**Extract provided:**

==============================

Did sh** happen TO you in the past and now - weeks, months, or even years later- you continue to feel like YOU *ARE* A VICTIM of this person or event?
If this is you, then you might want to stop & consider this:
If you feel like a victim -or if you are inhabiting ANY ONE of these three roles- notice how other people are THUS assigned the other two roles.
As a VICTIM you may say things like: "S/HE DID THIS TO ME! IT IS THEIR FAULT! *S/HE* *MAKES* me sad. POOR ME!! I HAVE NO POWER to change this. They oppress me. I am powerless! etc"
As a victim, I DO NOT HAVE TO TAKE RESPONSIBILITY for my own emotional state. I outsource my happiness & give my power to others.
If being a victim beyond a factual event in the past becomes my IDENTITY, I disempower myself. Feeling sorry for myself gets me A LOT OF ATTENTION.
*AND*, AT THE SAME TIME, I can claim the right to be angry AND be a PROSECUTOR who BLAMES, attacks, criticises, is ANGRY/aggressive, lashes out, finds fault with others, & also does not take any responsibility for their own state.
Others might tiptoe around the prosecutor/victim.
As a victim, I also lock others into the role of the RESCUER.
The HERO/RESCUER SAYS: "I do it FOR you. I am powerful, in charge, stronger than you/you are weak. You need me. I save you." The hero might try to help even when not invited.
A VICTIM *NEEDS* THE PERPETRATOR & THE HERO.
THE PERPETRATOR *HAS*/CREATES A VICTIM which also allows the perpetrator to then switch to hero - or victim.
And the HERO always *NEEDS* someone weaker/ A VICTIM.
In a relationship, ONE person can shapeshift between all three roles at high speed/at any one moment:
"I do everything FOR YOU (hero).
POOR ME (victim) I shoulder the burden in our relationship! This is too much for me - it is all YOUR FAULT that I am in this role! (persecutor)"
If one person incessantly switches between all three, the other person, whilst being under attack, is supposed to be grateful, AND take the blame and feel guilty whilst they MUST *STAY* WEAK in order for the hero to be able to continue to be a hero. Any attempts to rise and become strong will be exposed to attack so they become small again so then they have to be rescued. Whilst caring for the hero when they switch to victim.

==============================

**Study questions:**
a: Using the text on the victim role, decide whether each statement agrees with it. Reply yes or no for each and quote the deciding words exactly. (i) The hero might offer help without an invitation. (ii) The prosecutor takes responsibility for their own state. (iii) In a relationship, a single person can move between all three roles.
b: The text on the victim role says that if one person incessantly switches between all three roles, the other person "MUST *STAY* WEAK". In one to three sentences, explain why this is so and what purpose is served by attacking any attempt to become strong.

==============================

Neural-network predictions for real and hypothetical materials

amorphous SiO2/HfO2 with a mixed-oxide dipole layer (75% Yb, 25% Ti) / ML-r2SCAN meta-GGA (remark: a learned potential made the glass; this method failed a lab check; the HfO2 is largely crystalline) / shift in threshold voltage -0.153 V
amorphous SiO2/HfO2 with a mixed-oxide dipole layer (50% Tm, 50% W) / ML-r2SCAN meta-GGA (remark: a learned potential made the glass; this method failed a lab check; the HfO2 is largely crystalline) / shift in threshold voltage -0.120 V
amorphous SiO2/HfO2 with a mixed-oxide dipole layer (50% Li, 50% Sr) / ML-r2SCAN meta-GGA (remark: a learned potential made the glass; this method failed a lab check; the HfO2 is largely crystalline) / shift in threshold voltage -1.048 V
amorphous SiO2/HfO2 with a mixed-oxide dipole layer (75% Lu, 25% Nd) / ML-r2SCAN meta-GGA (remark: a learned potential made the glass; this method failed a lab check; the HfO2 is largely crystalline) / shift in threshold voltage -0.326 V
amorphous SiO2/HfO2 with an oxide layer of 50% B and 50% Mo / ML-r2SCAN meta-GGA (remark: a learned potential made the glass; this method failed a lab check; the HfO2 is largely crystalline) / shift in threshold voltage -0.224 V
amorphous SiO2/HfO2 with a mixed-oxide dipole layer (75% Gd, 25% Li) / ML-r2SCAN meta-GGA (remark: a learned potential made the glass; this method failed a lab check; the HfO2 is largely crystalline) / shift in threshold voltage -0.616 V
amorphous SiO2/HfO2 with a mixed-oxide dipole layer (50% Tb, 50% Mg) / ML-r2SCAN meta-GGA (remark: a learned potential made the glass; this method failed a lab check; the HfO2 is largely crystalline) / shift in threshold voltage -0.387 V
amorphous SiO2/HfO2 with a mixed-oxide dipole layer (50% Ba, 50% Yb) / ML-r2SCAN meta-GGA (remark: a learned potential made the glass; this method failed a lab check; the HfO2 is largely crystalline) / shift in threshold voltage -0.917 V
formula	space group	method	α_dir(589 nm) [per μm]
monoclinic HoBiHgO4	No. 12	ML-r2SCAN shifted to the HSE06 gap	0.0
orthorhombic Cs2K3HgGe3S26	No. 38	ML-r2SCAN+rVV10 shifted to the HSE06 gap	0.0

Estimates from a network trained on simulations for possibly hypothetical materials

Formula  Space group  Functional  Shear modulus [GPa]
La<sub>3</sub>Cu<sub>8</sub>Ni<sub>7</sub>Sb<sub>6</sub>  P4<sub>2</sub>/mmc, tetragonal  ML-r2SCAN meta-GGA  44.5
Y<sub>5</sub>Cu<sub>4</sub>Ag  P4/mmm, tetragonal  ML-r2SCAN meta-GGA  34.9
Zr3Mo2Co2Si2  P4/nmm  ML-r2SCAN meta-GGA  95
Ag<sub>2</sub>MgGeO<sub>4</sub>  C2/m, monoclinic  ML-r2SCAN meta-GGA  46.8
KSrNiUO<sub>6</sub>  P4/nmm, tetragonal  ML-r2SCAN meta-GGA  60
CsRbGe<sub>2</sub>H<sub>4</sub>  Fdd2, orthorhombic  ML-r2SCAN meta-GGA  5.9
Ni<sub>9</sub>CuGa<sub>2</sub>  P4/mmm, tetragonal  ML-r2SCAN meta-GGA  87
TiZrNb2  Fm-3m  ML-r2SCAN meta-GGA  20.3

Fe(SeO₃)F in P2₁/c, No. 14 by ML-r²SCAN+U and HSE06 → high-frequency dielectric constant ε_∞ 3.76
AgBTe₂ in I4̄2d, No. 122 by ML-r²SCAN → high-frequency dielectric constant ε_∞ (r2SCAN) 10.2
CsRb₂Hf₃As₃Se₃ in P1, No. 1 by ML-r²SCAN → high-frequency dielectric constant ε_∞ 7.43
NaNbO₃ in Pbcm, No. 57 by ML-HSE → high-frequency dielectric constant ε_∞ 4.40
Rb₄MgU₃O₁₂ in P2₁/c, No. 14 by ML-r²SCAN → high-frequency dielectric constant ε_∞ 3.80
Rb₂Sc₁₃As₆S₁₆ in P1, No. 1 by ML-HSE06, on the structure from r²SCAN → optical dielectric constant ε_∞ calculated with HSE06 6.76
Na₁₀V₂Si₃Hg₅O₂₀ in P1̄, No. 2 by ML-PBE0 → high-frequency dielectric constant ε_∞ 3.02
CsYSc₄Zr₂N₈ in P6₃/mmc, No. 194 by ML-r²SCAN → high-frequency dielectric constant ε_∞ (r2SCAN) 8.2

Surrogate-model predictions:

## Ag2ZnSiTe3S in Cm
ML-r²SCAN results
hole Fröhlich coupling constant: 0.52

## GdInO$_2$ in P-1, #2
ML-r²SCAN results
energetic preference for ferromagnetism over the lowest-lying alternative ordering: -4 meV per magnetic atom

## Rb$_2$VBr$_2$Cl$_4$ in I4/mmm, #139
ML-r2SCAN+rVV10 results
m$_{dh}$*: 3.40 m_e

## SnYSr₁₅Ra₂O₁₅ in C222
ML-r²SCAN results
estimated electronic band gap E$_g$ with SOC included: 0.02 eV

## La$_5$AuGa$_4$ in P4/mmm, #123
ML-r²SCAN results
optical reflectivity R at 550 nm: 63.1 %

## AcMgGa2 in Pnma
ML-PBEsol results
modulus of elasticity in tension: 90 GPa

## Y4Ti4WO17 in P-4m2
ML-r2SCAN shifted to the HSE06 gap results
birefringence Δn at long wavelengths: 0.031

## SrCa$_{11}$ in P6/mmm, #191
ML-r²SCAN results
C12: 11 GPa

==============================

**Solutions for each task:**
a:
(i) Yes: "The hero might try to help even when not invited."
(ii) No: "also does not take any responsibility for their own state".
(iii) Yes: "ONE person can shapeshift between all three roles at high speed/at any one moment".

b: The other person must stay weak so that the hero can continue to be a hero. Attempts to rise and become strong are exposed to attack so that the person becomes small again and then has to be rescued.